Thursday, 31 January 2019

Bonfire of the Vanities


My how times have changed. What once was is no longer and what mattered before matters not at all. What the hell is he talking about now you may be asking yourself. Allow me to explain if I may.

When I was a young man playing young man games I chased the same dreams a lot of people chased at that time in my life. I'm not talking about things that would have brought me to temptation and mortal sin such as were destroyed in actual bonfires in the 15th century and where the term "Bonfire of the Vanities" comes from. Although, maybe they are in the same category come to think of it.

I coveted a sky blue 1968 Camaro RS that I walked by everyday on my way to school.
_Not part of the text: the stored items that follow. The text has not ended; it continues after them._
According to ML-HSE, Tl2PCl5 (I4mm) has an estimated energy gap of 3.7 eV.
According to ML-r²SCAN+rVV10 with HSE06 band edges, monolayer WS2 on Cu3Au(111) (remark: this method failed a lab check) has an n-type SBH of 0.6 eV.
According to ML-HSE06+SOC, Al0.0625Ga0.9375As/ZnSe0.8125Te0.1875 on GaAs(001) (remark: this method failed a lab check) has a valence band offset E_v(Al0.0625Ga0.9375As) − E_v(ZnSe0.8125Te0.1875) of 0.5 eV.
According to an ML model of the study of adsorption in HSE06 (starting from r²SCAN's structures), the (110) surface of ordered AgIn0.5Ga0.5O2 (I-4) has a ΔE_H* (HSE06) of -0.8 eV.
At the ML-r²SCAN+rVV10 level, Rb12Zn4I5Cl15 (I4/mcm) shows a conduction-band effective mass of 0.5 m₀.
At the ML-r²SCAN+rVV10 with HSE06 band edges level, Au (111)/single-layer PbI2 (remark: this method failed a lab check) shows an n-type SBH of 0.3 eV.
According to ML-r²SCAN, In6NbCs12As9 (P-1) has an electronic dielectric constant of 6.6.
At the ML-r²SCAN+rVV10 with HSE06 band edges level, Cu3Au (111) in contact with CaTiO3 (100) shows an n-type SBH of 0.3 eV.
At the ML-r²SCAN with HSE06's shift level, a-Al2O3-Bi2O3-TiO2 (36.1 mol% TiO2 and 20.5 mol% Bi2O3, balance Al2O3) (remark: a learned potential made the glass; this method failed a lab check) shows an estimated optical band gap (Tauc) of 4.0 eV.
According to ML-r²SCAN+rVV10, BaB2Se4 (Cc) has a shear modulus μ of 15 GPa.
At the ML-r²SCAN+rVV10 level, SrTiO3 (110) on top of rhombohedral Al2O3 (01-12), fit 2 (remark: this method failed a lab check) shows a work of separation (WoS) of 1.6 J/m².
According to ML-r²SCAN+rVV10, ZnCsSb (P-6m2) has a conduction-band effective mass of 0.23 m₀.
According to ML-HSE, Fe2CaBa4O6Se2 (P-4m2) has an estimated energy gap of 3.2 eV.
According to ML-r²SCAN+U, Ge2Si4O9F2 (P-3m1) has a shear modulus μ of 29 GPa.
At the ML-r²SCAN level, the (110) surface of AgPd4Ca (P4/mmm) shows a workfunction of 4.1 eV.
At the ML-r²SCAN+rVV10 level, a-GeO2-In2O3 (32.5 mol% In2O3, balance GeO2) (remark: a learned potential made the glass) shows a mass density (ρ) of 5.6 g/cc.
At the ML-r²SCAN+rVV10 level, amorphous Ta75Nb22Ti3 oxide (remark: a learned potential made the glass) shows an elastic modulus of 86 GPa.
According to ML-r²SCAN+rVV10, a-Si0.74B0.26OxNy (N/(N+O) = 0.36) (remark: a learned potential made the glass) has a formation energy of -2.1 eV per atom.
According to ML-r²SCAN+rVV10, Fe2B (101) on top of NbRu (101) (remark: this method failed a lab check) has a work of separation (WoS) of 4.5 J/m².
At the ML-r²SCAN level, a-B2O3-SiO2-Al2O3 (45.5 mol% B2O3 and 6.1 mol% Al2O3, balance SiO2) (remark: a learned potential made the glass) shows a static relative permittivity of 3.7.
According to ML-r²SCAN+D3, a-Ga2Ge44Te54 (remark: a learned potential made the glass) has a formation energy of 0.0 eV per atom.
According to ML-r²SCAN, Ga3Mg4RhLa2 (P-4m2) has a Drude plasma energy ħΩ_p of 3.6 eV.
At the ML-r²SCAN+rVV10 level, the (10-11) surface of Rb2SeS3 (P63/mmc) shows a VBM depth below vacuum of 4.3 eV.
At the ML-r²SCAN level, the (01-12) surface of HfAc2P2N6 (R-3m) shows a VBM depth below vacuum of 3.5 eV.
According to ML-r²SCAN, the (11-20) surface of Zr5Y2B4N4 (P3m1) has a γ_surf of 2.3 J/m².
At the ML-r²SCAN+rVV10 level, amorphous P2O5/K2O-doped SrO (12.3 mol% P2O5 and 4.7 mol% K2O) (remark: a learned potential made the glass) shows a mass density (ρ) of 4.2 g/cc.
According to ML-r²SCAN+rVV10, amorphous Si97Al3 oxide (remark: a learned potential made the glass) has a mass density (ρ) of 2.2 g/cc.
At the ML-r²SCAN level, Pd2Cu3O5 (P-4m2) shows an estimated energy gap of 0.1 eV.
At the ML model of the study of a defect (r²SCAN, against HSE06's band edges, with one trapped carrier's self-interaction removed) level, Si on Al's site in AlN (Fm-3m) (remark: further charges may be stable) shows a defect formation energy at mid-gap under the most favorable growth conditions of 2.1 eV.
According to ML-rev-vdW-DF2, silicon tetrachloride (C2/c) has an estimated energy gap of 5.2 eV.
At the ML-r²SCAN with HSE06 band edges level, LaNi3 on c-BN(110) (remark: this method failed a lab check) shows an n-type SBH of 2.3 eV.
At the ML-HSE level, the (103) surface of Ba2TiS4 (I4/mmm) (from the bulk band edges) shows a VBM depth below vacuum of 5.8 eV.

It was a cool looking car that conjured images and sounds that resonated with me when I was all of 14. I recall dreaming of the bachelor life in a bachelor pad on the fringes of the downtown core when I was 18. I was looking for freedom and opportunity; the real American dream when you add in the pursuit of the almighty dollar. Of course at 18 that is what I was missing, the dollars to afford my lifestyle dreams, not to mention a direction to go in with my future endeavours.

I was never what I considered a fashion maven so clothing and anything remotely attached to style were not in my wheel house of desire. Except for once when I really wanted construction boots one year, since all my buddies had them and they were the best for "soccer baseball"; instead I ended up with sensible Cougar winter boots that sort of looked like the colour of construction boots. Sigh.

I still have the stereo system that I convinced my folks to get for my 18th birthday. On occasion laying down some vinyl for a spin. But that pretty much checks off my vanity list. Because, like most "normal" people I grew up and matured, ever so slightly. Other things became important and they were not tied to a thing.

Taking pride not in my car or the clothes I wore, I instead took pride in the things that still matter most to me now. My family being at the top of the list of course. The very best part of me is wrapped up in them. The way I am as a person as well. Far from perfect but not a bad guy at the end of the day. Living a life out loud and being proud of it is not such a bad place to be.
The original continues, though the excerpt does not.